Yeah, it's possible there is no ldx, or it's possible that map's ptr
in ld is used by some other instruction later on. I agree that all
this rewriting is still best case and might be a bit ugly :-(

> In general, 'const volatile int var' should be good enough
> although it still have one extra load instruction. How much
> did you see performance hit with this extra load?

I haven't tested anything yet. I think I'll try to convert my prog to
kconfig and then have:

#ifdef STATIC_CONFIG
const int CONFIG_XYZ = 1;
#else
extern const int CONFIG_XYZ __kconfig __weak;
#endif

And maybe roll that STATIC_CONFIG=true version somewhere for a week or
two to see whether there is any effect.

> If we truely want to generate best code (no libbpf/verifier
> rewrite with nop's) robustly, we can implement this in llvm as
> a CO-RE relocation. In such cases, compiler will be
> able to generate
>       r = <patchable_value>
>       ... using r ...
>
> So in the above code, the CO-RE based approach will generate:
>    r1 = <patchable value>  // we can make it always 64bit value
>    w0 = 1
>    if w1 != 0 goto +1
>    w0 = 0
>    w0 <<= 1
>    exit
>
> This will only work for upto 64bit int types.
> The kconfig itself supports array as well for which
> CO-RE won't work.

• Work order:
Answer these questions from the mailing-list excerpt above, one per line:
1. For how long might the STATIC_CONFIG=true version be rolled out to check for any effect?
2. Up to what size of int types will the CO-RE based approach work?
3. What does kconfig support for which CO-RE won't work?

• Data block:
Estimates from a network trained on simulations (not calculations):

With an ML model of a dielectric-dependent hybrid with spin–orbit coupling, we obtain for PbHfO3/BiSc0.25In0.75O3 on SrTiO3(001) (remark: this method failed a lab check) a VBO (PbHfO3 relative to BiSc0.25In0.75O3) of -0.01 eV.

• Solution to the exercise:
1. A week or two.
2. Up to 64-bit int types.
3. Arrays.